Text section —
>>>>>

Illegitimate enjoyment. Saying that a game is "bad wrong fun" indicates that the game is somehow broken, unplayable, poor quality or weak - in ignorance of the fact that many groups are playing and enjoying it regularly. As such, this is not normally something that a person will say themselves, but something they will accuse other people of having said. For example, "John said that d20 is bad wrong fun" indicates that the speaker believes John's criticism of d20 to be foolish given the large number of groups playing and enjoying it. Rifts is often cited as a "bad wrong fun" game. Often written as a single word, badwrongfun.

"Bad wrong fun" is also often used in a more light-hearted sense to indicate the gamer equivalent of a guilty pleasure. "I know it's bad wrong fun, but I loved every minute of it!"

The earliest reference I can find to its usage is from RPG.net in 2004.

It is clearly a concept that is not peculiar to role playing games. For example, football matches could be badwrongfun for people who prefer opera (or, of course, vice-versa). In a more general sense, it encompasses a concept where the enjoyment of one social group is derided as not "proper" by another social group.

This is not a "guilty pleasure" because that implies that the participant themselves considers that there is some sort of illicitness in the pleasure. To the participant this is a perfectly acceptable way of having fun, it is only the observer who finds it offensive.

Is there a general term or phrase for this phenomena? Alternatively, are there other phrases that encompass the concept in other social settings?

<<<<<

Exercise goal —
Decide whether each of these statements agrees with the text on the phrase "bad wrong fun", answering yes or no and quoting exactly the words that settle it: 1. Rifts is frequently named as a game of this kind. 2. The concept is found only in role playing games. 3. The earliest reference the writer can find to the phrase's usage is from 2004.

Data provided —
>>>>>

Sr3Ni3Ga4 [R3m], neutral O interstitial, 30-atom cell by vdW-DF-cx (remark: doubtful: the average over energy may be far from the value at the Fermi level itself, and can even change the other way) -> density of states within about 0.4 eV of the Fermi level 0.507 states/eV per atom
MoNb2W2 (010) surface [Fmm2], thickness t = 9.0 Å by PBEsol -> work function 4.69 eV
Ca2RuSi2 [C2/m], (010) surface, 6.4 Å film by HSE06 -> work function 3.66 eV
Ti4RuAlN2 [P-6m2], (11-20) surface, 7.3 Å film by PBEsol -> work function 3.50 eV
Computed values

transition-state theory on r2SCAN+rVV10 gives the reaction BuNH2 → C4H10N* + H* (by N-H scission; BuNH2 = butylamine) on clean (0001) facet of Ru (1.01 nm² cell, gas at 10 Pa) (remark: this method missed its lab check on sticking probabilities; with estimated vibrations) a log10 of the prefactor of the reaction from the adsorbed state in s⁻¹ (250 °C) of 12.8 and a log10 of the rate constant of the reaction from the adsorbed state in s⁻¹ (250 °C) of 2.0.

transition-state theory on r2SCAN+rVV10 gives the reaction O-[C8H11O2Si]* + MoO2Cl2 → O-MoOCl2(O[C8H11O2Si])* at a full inhibitor layer of trimethoxy(phenyl)silane (bound by SiPh(OMe)3 + H* → SiC8H11O2* + CH4O; 2.1 per nm²), less one molecule per cell, on amorphous SiO₂ with 4.1 OH/nm² (1.45 nm² cell, gas at 10 Pa) (remark: not checked against measurements; one patch of a glass that a learned potential made; the reference layer relaxed to a lower form; the slab has a lower form; with estimated vibrations) a log10 of the prefactor of the reaction from the adsorbed state in s⁻¹ (400 °C) of 13.2 and a log10 of the rate constant of the reaction from the adsorbed state in s⁻¹ (400 °C) of -0.5.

<<<<<

Response area —
1. Yes: "Rifts is often cited as a "bad wrong fun" game."
2. No: "It is clearly a concept that is not peculiar to role playing games."
3. Yes: "The earliest reference I can find to its usage is from RPG.net in 2004."